Let $\vec{c}$ be the projection vector of $\vec{b}=\lambda \hat{i}+4 \hat{k}, \lambda>0$, on the vector $\vec{a}=\hat{i}+2 \hat{j}+2 \hat{k}$. If $|\vec{a}+\vec{c}|=7$, then the area of the parallelogram formed by the vectors $\vec{b}$ and $\vec{c}$ is _________.

If $\sum_\limits{r=0}^5 \frac{{ }^{11} C_{2 r+1}}{2 r+2}=\frac{\mathrm{m}}{\mathrm{n}}, \operatorname{gcd}(\mathrm{m}, \mathrm{n})=1$, then $\mathrm{m}-\mathrm{n}$ is equal to __________.

Let $\mathrm{L}_1: \frac{x-1}{3}=\frac{y-1}{-1}=\frac{z+1}{0}$ and $\mathrm{L}_2: \frac{x-2}{2}=\frac{y}{0}=\frac{z+4}{\alpha}, \alpha \in \mathbf{R}$, be two lines, which intersect at the point $B$. If $P$ is the foot of perpendicular from the point $A(1,1,-1)$ on $L_2$, then the value of $26 \alpha(\mathrm{~PB})^2$ is _________ .

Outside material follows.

0.1667, 0.206], ["N", 0.1667, 0.6667, 0.2187], ["N", 0.3333, 1.0, 0.2187], ["N", 0.1667, 0.1667, 0.2187], ["N", 0.3333, 0.5, 0.2187], ["N", 0.5, 0.8333, 0.2187], ["N", 0.5, 0.3333, 0.2187], ["N", 0.6667, 0.6667, 0.2187], ["N", 0.8333, 1.0, 0.2187], ["N", 0.6667, 0.1667, 0.2187], ["N", 0.8333, 0.5, 0.2187], ["N", 0.0, 0.8333, 0.2187], ["N", 1.0, 0.3333, 0.2187], ["H", 0.3333, 1.0, 0.2389], ["H", 0.1667, 0.1667, 0.2389], ["H", 0.3333, 0.5, 0.2389], ["H", 0.5, 0.8333, 0.2389], ["H", 0.6667, 0.6667, 0.2389], ["H", 0.6667, 0.1667, 0.2389], ["H", 0.8333, 0.5, 0.2389], ["H", 0.0, 0.8333, 0.2389], ["H", 1.0, 0.3333, 0.2389], ["O", 0.0943, 0.4595, 0.813], ["O", 0.8619, 0.9195, 0.7813], ["Nb", 0.3935, 0.9226, 0.8151], ["Nb", 0.5188, 0.1985, 0.6165], ["O", 0.0467, 0.9844, 0.6899], ["Nb", 0.9617, 0.4088, 0.8419], ["O", 0.2003, 0.334, 0.9646], ["O", 0.8609, 0.6127, 0.6822], ["O", 0.3326, 0.0393, 0.8308], ["O", 0.6875, 0.8286, 0.9628], ["O", 0.3521, 0.022, 0.6344], ["Sn", 0.3733, 0.8615, 0.6176], ["O", 0.4907, 0.9145, 0.8436], ["O", 0.9613, 0.4722, 0.5926], ["O", 0.064, 0.85, 0.6489], ["O", 0.3613, 0.9917, 0.9212], ["O", 0.573, 0.3425, 0.6427], ["O", 0.6627, 0.8151, 0.5936], ["O", 0.3733, 0.5221, 0.9201], ["Nb", 0.0045, 0.086, 0.6664], ["O", 0.1347, 0.0938, 0.8731], ["O", 0.4908, 0.5194, 0.9635], ["O", 0.829, 0.6742, 0.9641], ["O", 0.8973, 0.4995, 0.8182], ["O", 0.4513, 0.306, 0.9206], ["Nb", 0.9759, 0.3374, 0.6119], ["O", 0.6422, 0.8836, 0.7481], ["Nb", 0.042, 0.6183, 0.7923], ["Nb", 0.1707, 0.9766, 0.8545], ["Sn", 0.7002, 0.0342, 0.8517], ["O", 0.4817, 0.0088, 0.9645], ["O", 0.1426, 0.7573, 0.7024], ["O", 0.8448, 0.1685, 0.7679], ["Nb", 0.5161, 0.6699, 0.9396], ["O", 0.0945, 0.7264, 0.7576], ["O", 0.5256, 0.9033, 0.6459], ["O", 0.8843, 0.0376, 0.8594], ["Nb", 0.3282, 0.8396, 0.9418], ["Nb", 0.1112, 0.6064, 0.729], ["O", 0.4871, 0.5019, 0.5906], ["O", 0.744, 0.1738, 0.6826], ["O", 0.1627, 0.2428, 0.9136], ["Sn", 0.9484, 0.3389, 0.6746], ["O", 0.1965, 0.849, 0.5962], ["Nb", 0.6339, 0.6503, 0.6094], ["Nb", 0.0092, 0.1771, 0.8905], ["O", 0.1602, 0.3922, 0.5943], ["O", 0.1882, 0.6953, 0.9169], ["Nb", 0.3187, 0.3434, 0.9371], ["O", 0.9055, 0.1952, 0.6421], ["Nb", 0.8556, 0.8146, 0.9415], ["O", 0.7256, 0.6505, 0.6415], ["O", 0.7763, 0.6367, 0.5912], ["O", 0.8107, 0.9602, 0.6605], ["Nb", 0.7075, 0.023, 0.9253], ["Nb", 0.2883, 0.552, 0.6234], ["Nb", 0.6994, 0.0532, 0.6537], ["O", 0.8899, 0.4914, 0.9167], ["Sn", 0.7618, 0.5013, 0.6505], ["O", 0.8556, 0.9905, 0.9174], ["Nb", 0.8398, 0.3348, 0.9396], ["O", 0.659, 0.1806, 0.9231], ["O", 0.2711, 0.6214, 0.7311], ["O", 0.1944, 0.8246, 0.9651], ["O", 0.9661, 0.4432, 0.9652], ["O", 0.3489, 0.6898, 0.5928], ["O", 0.6628, 0.1638, 0.6296], ["O", 0.7202, 0.9485, 0.8177], ["O", 0.4583, 0.5948, 0.6355], ["O", 0.3701, 0.7027, 0.9635], ["O", 0.0183, 0.4798, 0.7654], ["Nb", 0.0281, 0.6598, 0.8999], ["O", 0.959, 0.771, 0.9149], ["O", 0.6758, 0.3249, 0.9621], ["O", 0.1332, 0.8212, 0.8733], ["O", 0.6725, 0.7037, 0.9207], ["O", 0.0381, 0.9748, 0.594], ["O", 0.124, 0.4192, 0.6429], ["O", 0.7913, 0.2375, 0.8426], ["O", 0.0009, 0.5421, 0.8683], ["O", 0.0254, 0.1956, 0.8104], ["O", 0.5234, 0.8508, 0.9271], ["O", 0.9805, 0.9606, 0.963], ["O", 0.8797, 0.1845, 0.5905], ["O", 0.9418, 0.7959, 0.7256], ["Nb", 0.1585, 0.9793, 0.6203], ["Sn", 0.9229, 0.9998, 0.8196], ["O", 0.2566, 0.6873, 0.6383], ["O", 0.0416, 0.2353, 0.6879], ["O", 0.1596, 0.3202, 0.7615], ["O", 0.8016, 0.147, 0.9601], ["O", 0.664, 0.0168, 0.8893], ["Nb", 0.0101, 0.7919, 0.6887], ["Nb", 0.9831, 0.841, 0.762], ["Nb", 0.0318, 0.312, 0.7811], ["O", 0.0274, 0.9082, 0.83], ["O", 0.3386, 0.1574, 0.5961], ["O", 0.14, 0.1229, 0.6401], ["O", 0.1388, 0.9898, 0.7676], ["O", 0.5317, 0.9843, 0.7896], ["Nb", 0.711, 0.9824, 0.7757], ["O", 0.2253, 0.7546, 0.808], ["O", 0.9339, 0.7067, 0.7919], ["O", 0.3481, 0.1961, 0.9637], ["Sn", 0.4912, 0.1747, 0.9413], ["O", 0.498, 0.0131, 0.5924], ["O", 0.9935, 0.4608, 0.7056], ["O", 0.9056, 0.2406, 0.9133], ["O", 0.8919, 0.4291, 0.6453], ["O", 0.63, 0.3104, 0.5898], ["O", 0.0514, 0.3174, 0.8673]]}, "definitions": "The barrier for holes is the channel's valence edge less the insulator's, and that for electrons is the insulator's conduction edge less the channel's. By our own rule, the glass's valence edge passes over one filled level for every 20 anions, which in oxides usually puts it 0.2 to 0.7 eV under the highest, and with nitrogen can put it further. Its conduction edge passes over up to as many empty levels that are spread over fewer than ten atoms.", "run_times": ["r²SCAN and HSE06 on the channel's crystal (4 atoms): 11 s on 16 vCPUs (Intel Xeon).", "melt, quench and vibrations of the glass with PET-MAD, 6 runs (102 atoms): 1,233 to 1,827 s each on 4 vCPUs (AMD EPYC, Intel Xeon).", "r²SCAN relaxation of the glass in the DFT code, 6 runs (102 atoms): 348 to 1,288 s each on 16 vCPUs (Intel Xeon).", "levels of the glass in the DFT code, once with HSE06 and twice with dielectric-dependent PBE0, 6 runs (102 atoms): 369 to 899 s each on 16 vCPUs (Intel Xeon).", "melt and quench of the insulator on the channel with PET-MAD, 10 runs (279 atoms): 1,299 to 2,410 s each on 16 vCPUs (AMD EPYC).", "r²SCAN relaxation of the stack in the DFT code, 10 runs (369 atoms): 455 to 1,884 s each on 16 vCPUs (Intel Xeon)."]}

Let $A$ be a square matrix of order 3 such that $\operatorname{det}(A)=-2$ and $\operatorname{det}(3 \operatorname{adj}(-6 \operatorname{adj}(3 A)))=2^{m+n} \cdot 3^{m n}, m>n$. Then $4 m+2 n$ is equal to __________.